Sno-Valley / Sno-Tal


There's a little castle in Sno valley, built in the 16-17th century AD with round walls on a natural rock. (See photos below.) The valley follows river Tergi to Juta, 2150m above sea level. All paths from here are for hikers and horse-riders only.

Most prominent son of the village of Sno is Patriarch Ilja II. 


Im Sno-Tal gibt es eine kleine Burg aus dem 16./17. Jhdt. n.Chr., erbaut mit runden Mauern auf einer natürlichen, felsigen Erhebung (Photos s.u.). Das Tal folgt dem Fluss Tergi nach Juta, 2150m über NN. Alle Pfade von hier sind Wanderern und Reitern vorbehalten.

Der wohl bekannteste Sohn des Ortes Sno ist Patriarch Ilja II.


Sno seen from the West / Sno von Westen gesehen



Sno castle/ Burg Sno


Tergi river / Fluss Tergi


The sno-valley can be found easily. Just follow the Georgian military highway. Four or five kilometers south of Stepanzminda / Kasbegi leave the "highway" into the village of Achkhoti, then simply follow the road into the sno-valley. The path, which can be taken by normal passenger cars in good weather, although a 4x4 will be better suited, will turn northeast after ca. 10km and reach Juta after another 5km. Plan  with 45-60 min. for the drive or 4,5 h of walking for 15km. There's a camping place near Juta.

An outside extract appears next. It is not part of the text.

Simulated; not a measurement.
{"formula": "BaPtSb", "space_group": "P6_3/mmc", "property": "relaxed structure and formation energy", "method": {"name": "r²SCAN+rVV10", "program": "our DFT code"}, "notes": ["A learned potential took the relaxation's first steps, and DFT finished it. No distortion of lower symmetry was looked for, except any that an order of spins or orbitals brings, so the crystal may be unstable against one.", "The values with spin–orbit coupling rest on a further run, with no atom moved. All the others leave it out. In our tests on six compounds, our DFT code and VASP differed by 0.01 eV per atom on average in the coupling's effect on the formation energy.", "The hull is built from a list of measured and predicted phases of these elements, in the same method. Most of those were relaxed by a learned potential and then loosely by DFT, which in a few left the potential's cell as it was.", "In our tests the cohesive energies of 22 transition metals missed by 0.4 eV per atom on average, and a compound carries its elements' errors in proportion.", "The states at the Fermi level are averaged over about 0.1 eV.", "The formation energy is relative to bcc Ba, fcc Pt and rhombohedral Sb."], "values": {"formation_energy_eV_per_atom": -1.065, "energy_above_hull_meV_per_atom": 7, "cohesive_energy_eV_per_atom": 4.78, "band_gap_eV": 0.0, "states_at_fermi_level_per_eV_per_atom": 0.9, "unenhanced_sommerfeld_coefficient_mJ_per_K2_per_mol_of_atoms": 2.11, "density_g_per_cm3": 8.56, "volume_Å3_per_atom": 29.36, "magnetic_order": "none", "formation_energy_with_spin_orbit_eV_per_atom": -1.034, "band_gap_with_spin_orbit_eV": 0.0, "states_at_fermi_level_with_spin_orbit_per_eV_per_atom": 0.86, "dimensions_of_bonding": 3, "is_polar": false, "nearest_neighbours_Å": {"Pt–Sb": 2.63, "Ba–Sb": 3.6}, "neighbours": {"Ba": "6 Sb at 3.60 Å and 6 Pt at 3.60 Å", "Pt": "3 Sb at 2.63 Å and 6 Ba at 3.60 Å", "Sb": "3 Pt at 2.63 Å and 6 Ba at 3.60 Å"}, "lowest_mixture_of_other_formulas": [{"formula": "Ba3Pt2Sb3", "space_group": "Cmcm", "share_of_atoms": 0.667, "formation_energy_eV_per_atom": -1.087, "structure_is_from": "Alexandria"}, {"formula": "BaPt2Sb2", "space_group": "C2/m", "share_of_atoms": 0.208, "formation_energy_eV_per_atom": -0.894, "structure_is_from": "our own calculations"}, {"formula": "BaPt2", "space_group": "Fd-3m", "share_of_atoms": 0.125, "formation_energy_eV_per_atom": -0.863, "structure_is_from": "the Materials Project"}], "energy_above_that_mixture_meV_per_atom": -46}, "measured": ["Measured on BaSbPt (P-6m2): Sommerfeld coefficient 2.29 mJ/(K² mol of atoms) (by heat capacity, on single crystals).", "Measured on BaSbPt (P-6m2): band gap 0 eV (a metal, no gap)."], "structure": {"cell": {"a": 4.552, "c": 9.817}, "sites": [["Ba", "2a", 0, 0, 0], ["Pt", "2c", "1/3", "2/3", 0.25], ["Sb", "2d", "1/3", "2/3", 0.75]], "relaxed_in": "r²SCAN+rVV10", "before_relaxation": {"source": "a calculated one from the Alexandria database", "space_group": "P6_3/mmc", "cell": {"a": 4.597, "c": 10.001}, "sites": [["Ba", "2a", 0, 0, 0], ["Pt", "2c", "1/3", "2/3", 0.25], ["Sb", "2d", "1/3", "2/3", 0.75]]}}, "notes_on_the_results": {"notes": ["The crystal lies 7 meV per atom above another structure of this formula, one from the Materials Project in space group P-6m2. That structure has a formation energy of −1.071 eV per atom and 29.4 Å³ per atom, and is listed with 3 atoms in its primitive cell. On its own mesh of k-points, that structure's gap is zero in r²SCAN+rVV10. The Materials Project or the COD lists a sample in that space group.", "No lower state came from starting with parallel or opposed spins."], "on_the_method": {"known_error": "On compounds with a large volume per atom in our tests, it missed measured formation enthalpies by 0.06 eV per atom and volumes by 1.7% on average. Its competing phases and elements may have used any of our builds. Put on one zero, their energies agreed within 0.13 meV per atom in nine of ten, but about one magnetic run in fifty ended in another state."}}, "run_times": {"relaxation_and_ground_state": ["The learned potential PET-MAD, first guess at the structure, which DFT may not use (6 atoms): 13 s on 4 vCPUs (AMD EPYC).", "Our DFT code, r²SCAN+rVV10 single point, 7 runs (6 atoms): from 9 s (256 k-points, light settings) to 37 s (256 k-points, spin-polarised, light settings) on 4 vCPUs (Intel Xeon), summing to 2.2 min.", "Our DFT code, r²SCAN+rVV10 single point, 3 runs (12 atoms, 128 k-points, spin-polarised, light settings): 10 to 18 s each on 16 vCPUs (Intel Xeon), summing to 44 s.", "Our DFT code, r²SCAN+rVV10 relaxation (6 atoms, 256 k-points, 4 steps): 20 s on 4 vCPUs (Intel Xeon).", "Our DFT code, r²SCAN+rVV10 relaxation (6 atoms, 605 k-points, 4 steps): 6 s on 16 vCPUs (AMD EPYC).", "Our DFT code, r²SCAN+rVV10 single point with band energies (6 atoms, 324 k-points, bands at 128 k-points): 5 s on 16 vCPUs (AMD EPYC).", "Our DFT code, r²SCAN+rVV10 single point with density of states (6 atoms, 147 k-points, 1,176-point k-mesh for the density of states): 18 s on 4 vCPUs (Intel Xeon).", "Our DFT code, r²SCAN+rVV10+SOC single point with density of states (6 atoms, 147 k-points, 1,176-point k-mesh for the density of states): 12 s on 16 vCPUs (AMD EPYC).", "Together these used 30 vCPU-minutes."]}}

Das Sno-Tal ist leicht zu finden. Folgen Sie der Georgischen Heerstraße bis etwa 4-5km südlich von Stepansminda (Kasbegi) zum Ort Archoti. Dort folgen Sie der "Hauptstraße" ins Sno-Tal. Der Feldweg, der bei gutem Wetter auch von normalen Pkw befahren werden kann, wenngleich man ein geländegängiges Fahrzeug bevorzugen wird, wendet sich nach ca. 10km Richtung Nordwesten und erreicht nach weiteren 5 km Dschuta. Planen Sie 45-60min. für eine Fahrt mit dem Auto und 4,5-5 Std. für die Wanderung ein. Bei Dschuta gibt es einen Camping-Platz.



1thingtodo hat weitere Informationen über das Sno-Tal.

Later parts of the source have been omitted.